This should be the golden age of freelance journalism but instead it is in danger of turning into a hobby. New media technologies combined with economic shakedown should mean that flexibility and innovation should thrive. Freelancers – in my experience as a lifelong member of the salariat – have both in spades.
For example, here is a great article from about a year ago by a journalist who thought that the future is freelance.
But a journalist friend of mine, who has thrived as a brilliant freelance film journalist and as an outstanding TV news programme executive, feels that there is a danger that freelancing won’t pay in the near future.
He warns that diminishing editorial budgets mean that we will be left with:
Celibates: (people without families who can afford the low wages)
Priests: (people who are evangelical about their subject and don’t do it for the money)
Toffs: (people with enough private income/wealth not to need to work for the money)

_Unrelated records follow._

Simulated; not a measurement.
{"material": "Immm V₃B₄(001) on P6₃/mmc InGaO₃(11-20)", "family": "metals on semiconductors and insulators", "design": {"substrate": "InGaO3", "film": "V3B4", "fit": 1}, "method": "One abrupt interface between two stoichiometric slabs in vacuum, at 0 K, with the film strained to the substrate. Indices are on the axes of each space group's standard setting. Each crystal was relaxed beforehand in r²SCAN+rVV10 in VASP. The learned potential PET-MAD ranked its faces and endings, and with D3 chose the arrangement, and but for magnetic metals and some other magnets set the film's thinning and inner displacements and each slab's far face, which DFT holds as they are. r²SCAN+rVV10 in our DFT code (PAW, 480 eV, dipole correction) relaxed up to 6 Å on each side of the interface, and the same atoms of each slab alone, for up to three pairs of endings. The values are those of the pair with the highest work of separation less the cost of its two cuts, which is the potential's less what the bare slabs gain in DFT. Band edges are those of the unstrained bulk crystals in HSE06, plus any spin–orbit shift from r²SCAN in VASP, lined up by the atoms' potentials in each slab's middle, and followed to the interface along any field there.", "check_against_measurements": {"summary": "The barriers were compared with published measurements on 249 pairs, whatever face was measured and with a pair's two barriers related by its measured gap, and were 0.45 eV off for electrons and 0.53 for holes (root mean square), with the largest misses on wide gaps. Their differences between two substrates under one metal beat predicting none, though for electrons only narrowly without the gaps of over 5 eV, but those between two metals on one substrate didn't: they were 0.44 eV off against 0.38, though 70% of those measured at 0.2 eV or more had the right sign. The works were compared with those of 62 pairs, mostly from liquid drops on ceramics or glass and then raised by 28% (the median by which the solid metals' calculated surface energies exceed their liquids' measured surface tensions), and were 0.76 J/m² too high on average, most of all on nitrides, SiC and diamond, and their differences were worse than predicting none (1.04 against 0.54 J/m²). The dipole is unchecked. Where two metals' barriers were calculated to differ by 0.65 eV or more, the measured difference was typically a third of that, so a ranking of metals is the calculation's, and may not hold in real contacts. The 25 electron barriers that were calculated at 0.6 eV or less, with 1.5 eV or more for holes, were 0.5 eV too low on average. About a fifth of the library was added after this comparison: most of its magnets, ordered alloys and semimetals, every crystal of over 24 atoms, and those with Pr, Nd or a noble gas. Eleven electron barriers with those metals, seven of them Cr's, were then 0.77 eV off, or 0.43 without Cr on BN, which was 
a median of 0.24 eV, or 81%, and the meta-GGAs' by 0.23 to 0.29 eV. It had the right order in 39 of the 41 pairs of one lab's samples that differ by over 0.05 eV. That check is provisional, as some of its most dilute cells are still running."], "members": [{"member": "S", "note": "In HSE06, r²SCAN, TASK and LAK its effect on the Fermi level is uncertain.", "HSE06": 0.877, "r²SCAN": 0.947, "TASK": 0.878, "LAK": 0.733}, {"member": "Se", "note": "In HSE06, r²SCAN, TASK and LAK its effect on the Fermi level is uncertain.", "HSE06": 0.899, "r²SCAN": 0.968, "TASK": 0.909, "LAK": 0.759}, {"member": "Te", "HSE06": 0.904, "r²SCAN": 0.968, "TASK": 0.9, "LAK": 0.757}], "agreement": {"margin": 0.03, "all methods": {"on_each_member's_sign": {"agree": 3, "disagree": 0}, "on_each_pair's_order": {"agree": 0, "disagree": 0, "too_close_to_tell": 3}}, "r²SCAN against HSE06": {"on_each_member's_sign": {"agree": 3, "disagree": 0}, "on_each_pair's_order": {"agree": 0, "disagree": 0, "too_close_to_tell": 3}, "mean_difference": 0.0677, "mean_absolute_difference_as_percent_of_the_mean_size": 7.6, "mean_absolute_difference_in_changes_between_members_as_percent_of_their_mean_size": null}, "TASK against HSE06": {"on_each_member's_sign": {"agree": 3, "disagree": 0}, "on_each_pair's_order": {"agree": 0, "disagree": 0, "too_close_to_tell": 3}, "mean_difference": 0.00233, "mean_absolute_difference_as_percent_of_the_mean_size": 0.6, "mean_absolute_difference_in_changes_between_members_as_percent_of_their_mean_size": null}, "LAK against HSE06": {"on_each_member's_sign": {"agree": 3, "disagree": 0}, "on_each_pair's_order": {"agree": 0, "disagree": 0, "too_close_to_tell": 3}, "mean_difference": -0.144, "mean_absolute_difference_as_percent_of_the_mean_size": 16.1, "mean_absolute_difference_in_changes_between_members_as_percent_of_their_mean_size": null}}}]}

and may not be real. Up to 400 °C the film is etched as RuO4 in only some functionals (375 to 400 °C in RPBE), so that may be their error. Whether rev-vdW-DF2 has a window rests on which adsorbates are assumed to crowd each other.", "rev-vdW-DF2": {"outcomes": {"50 °C": "no growth of Ru, with solid C favoured", "75 to 125 °C": "no growth of Ru, with solid RuO2 favoured", "150 to 200 °C": "no growth of Ru, with solid C favoured", "225 to 650 °C": "self-limited growth"}, "°C": [100, 150, 200, 250, 300, 350, 400], "Ru in a cycle": [0, 0, 0, 2.7, 2.8, 2.9, 2.8], "Ru from the precursor alone, with no sink for its carbon": [0, 0, 0, 0, 0, 0, 0], "Ru from the precursor alone, if its residues can form solids, and its carbon graphite, with no barrier": [0, 0, 0, 0, 0, 0, 3.9], "C left in broken ligands by its first dose": [13, 18, 19, 19, 19, 19, 19], "at_200_°C_where_the_cycles_give_no_growth": {"left_on_each_nm2": {"O*": 5.7, "CCHCHCHC*": 1.5, "CHCCHC*": 1.4, "CCHCHC*": 0.98}, "most_limiting_step": "CCHCCHC* → CCHC* + CHC*, in the dose and purge of O2. Its barrier on the bare face is 1.18 eV. Made ten times faster both ways, it raises the growth a few cycles later from 0.0014 to 2.7, the most of 34 tried that pile up no residue. Over the last 20 of 200 more cycles the mean growth is 2.7 with that haste, and 0.00053 without."}}, "r²SCAN+rVV10": {"outcomes": {"50 to 150 °C": "no growth of Ru, with solid RuO2 favoured", "175 to 200 °C": "no growth of Ru, with solid C favoured", "225 to 650 °C": "self-limited growth"}, "°C": [100, 150, 200, 250, 300, 350, 400], "Ru in a cycle": [0, 0, 0, 2.7, 2.7, 2.8, 2.9], "Ru from the precursor alone, with no sink for its carbon": [0, 0, 0, 0, 0, 0, 0], "Ru from the precursor alone, if its residues can form solids, and its carbon graphite, with no barrier": [0.025, 0, 0, 0, 0, 0, 0], "C left in broken ligands by its first dose": [7.4, 18, 19, 19, 19, 19, 19], "at_200_°C_where_the_cycles_give_no_growth": {"left_on_each_nm2": {"O*": 9.8, "CCHCHCHC*": 2.4, "H*": 1.5, "CHCCHC*": 1.4}, "most_limiting_step": "None was confirmed. Making CHCHCHCHC* → CHCHCHC* + CH* ten times faster both ways raises the growth a few cycles later from 0.00021 to 0.0023, the most of 39 tried that pile up no residue, but that gain fades. Over the last 20 of 200 more cycles the mean growth is 0.0004 with that haste, and 0.0002 without. No other step was followed so long."}}, "optB88-vdW": {"outcomes": {"50 °C": "no growth of Ru, with solid C favoured", "75 to 125 °C": "no growth of Ru, with solid RuO2 favoured", "150 to 200 °C": "no growth of Ru, with solid C favoured", "225 to 650 °C": "self-limited growth"}, "°C": [100, 150, 200, 250, 300, 350, 400], "Ru in a cycle": [0, 0, 0, 2.8, 2.9, 2.9, 2.9], "Ru from the precursor alone, with no sink for its carbon": [0, 0, 0, 0, 0, 0, 0], "Ru from the precursor alone, if its residues can form solids, and its carbon graphite, with no barrier": [0, 0, 0, 0, 0, 0.38, 3.9], "where_the_layer_swings_from_cycle_to_cycle_so_that_the_last_ones'_mean_is_given": "225 °C", "C left in broken ligands by its first dose": [13, 18, 19, 19, 19, 19, 19], "at_200_°C_where_the_cycles_give_no_growth": {"left_on_each_nm2": {"O*": 6.8, "CCHCHCHC*": 2.2, "CHCCHC*": 1.3, "CCHCHC*": 0.48}, "most_limiting_step": "None was confirmed. Making CHCHCHCHC* → CHCHCHC* + CH* ten times faster both ways raises the growth a few cycles later from 0.0017 to 0.016, the most of 32 tried that pile up no residue, but that gain fades. Over the last 20 of 200 more cycles the mean growth is 6.1e-05 with that haste, and 0.00081 without. No other step was followed so long."}}, "RPBE": {"outcomes": {"50 to 150 °C": "no growth of Ru, with solid RuO2 favoured", "175 °C": "no growth of Ru", "200 to 325 °C": "self-limited growth", "350 °C": "no growth of Ru", "375 to 650 °C": "etching"}, "°C": [100, 150, 200, 250, 300, 350, 400], "Ru in a cycle": [0, 0, 0.42, 0.4, 0.34, 0.15, -0.81], "Ru from the precursor alone, with no sink for its carbon": [0, 0.0093, 0, 0, 0, 0, 0], "Ru from the precursor alone, if its residues can form solids, and its carbon graphite, with no barrier": [0, 0.012, 0, 0.017, 0.24, 0.63, 0.48], "C left in broken ligands by its first dose": [1.3, 1.6, 3.6, 3.9, 3.7, 3.1, 2.3], "at_175_°C_where_the_cycles_give_no_growth": {"left_on_each_nm2": {"O*": 12, "RuO(Cp)*": 3.0}, "most_limiting_step": "H* + O* → OH*, in the dose and purge of H2. Its barrier on the bare face is 1.62 eV. Made ten times faster both ways, it raises the growth a few cycles later from -7.3e-06 to 0.26, the most of 61 tried that pile up no residue. Over the last 20 of 200 more cycles the mean growth is 0.28 with that haste, and -1.2e-05 without."}}, "rev-vdW-DF2, if every adsorbate crowds every other": {"50 to 375 °C": "no growth of Ru, with solid C favoured", "400 to 525 °C": "self-limited growth, with solid C favoured", "550 to 650 °C": "self-limited growth"}}, "one_simulated_cycle": {"about": "Cycle 3 of rev-vdW-DF2's simulation at 325 °C, on each nm². Only the largest amounts are given.", "doses": [{"dose": "Ru(C2H5)Cp(CO)2", "gases_given_off_less_taken_up": {"H2(g)": 8.8, "CO(g)": 5.7, "Ru(C2H5)Cp(CO)2(g)": -2.8, "C2H4(g)": 0.45}, "left_after_its_purge": {"O*": 3.5, "CCHCCHC*": 2.0, "CHCCHC*": 1.1, "CCHCHCHC*": 0.72, "CCHCHC*": 0.22, "CCHC*": 0.1}}, {"dose": "O2", "gases_given_off_less_taken_up": {"O2(g)": -25, "CO2(g)": 19, "H2(g)": 4.1, "H2O(g)": 0.27}, "left_after_its_purge": {"O*": 16}}, {"dose": "H2", "gases_given_off_less_taken_up": {"H2(g)": -12, "H2O(g)": 12}, "left_after_its_purge": {"O*": 3.5}}]}, "simulated_window_up_to_400_°C": {"rev-vdW-DF2": "225 to 400 °C", "r²SCAN+rVV10": "225 to 400 °C", "optB88-vdW": "225 to 400 °C", "RPBE": "200 to 325 °C", "agreement": "All have one, and share 225 to 325 °C.", "rev-vdW-DF2, if every adsorbate crowds every other": "none", "what the precursor's own deposition leaves of each window if its carbon can also become graphite with no barrier": {"rev-vdW-DF2": "225 to 350 °C", "r²SCAN+rVV10": "225 to 400 °C", "optB88-vdW": "225 to 350 °C", "RPBE": "200 to 275 °C"}, "caveat": "Within rev-vdW-DF2's window, a long dose of the precursor by itself favours solid C. It might go on decomposing on that solid, which the model can't show, so a real window may end far lower.", "solids_within_a_cycle": "At 325 °C rev-vdW-DF2 favours solid C after Ru(C2H5)Cp(CO)2, by 0.81 eV an atom; and RuO2 after O2, by 0.66 eV an atom. The model keeps such atoms on top, for another dose to remove, so a real film may be less pure, or that solid."}}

His claim that Old Etonians are taking over the freelance film-making world accords with my fears for equality of access to journalism more generally. To a degree though, UK freelance TV journalism has always been a rather posher affair. They don’t make a lot of money but they do all seem to live in the more agreeable parts of north London.
Of course, this is not an attack on citizen journalism. The problem is not that the work is being done by the public instead of professionals. Although personally I would welcome that if it was the case. I think that the pressure on freelancers is part of a much broader industry trend towards some fundamental restructuring which will has already seen widespread job losses with more to come. Meanwhile, the Etonians fill the gaps.
I think that the reality is that all journalists will have to become more like freelancers. They will have to be multi-skilled opportunists who relentlessly self-promote (no change there for some…) They will have to use their own initiative to find as well as cover stories. Career and editorial development will become an entirley personal responsibility. No more can we depend on either Human Resources or the News Editor.
Luckily, the same Internet and digital technologies that are making it tough for mainstream media businesses also offers us the tools to thrive in a networked world. Let’s not leave it all to the Etonians eh?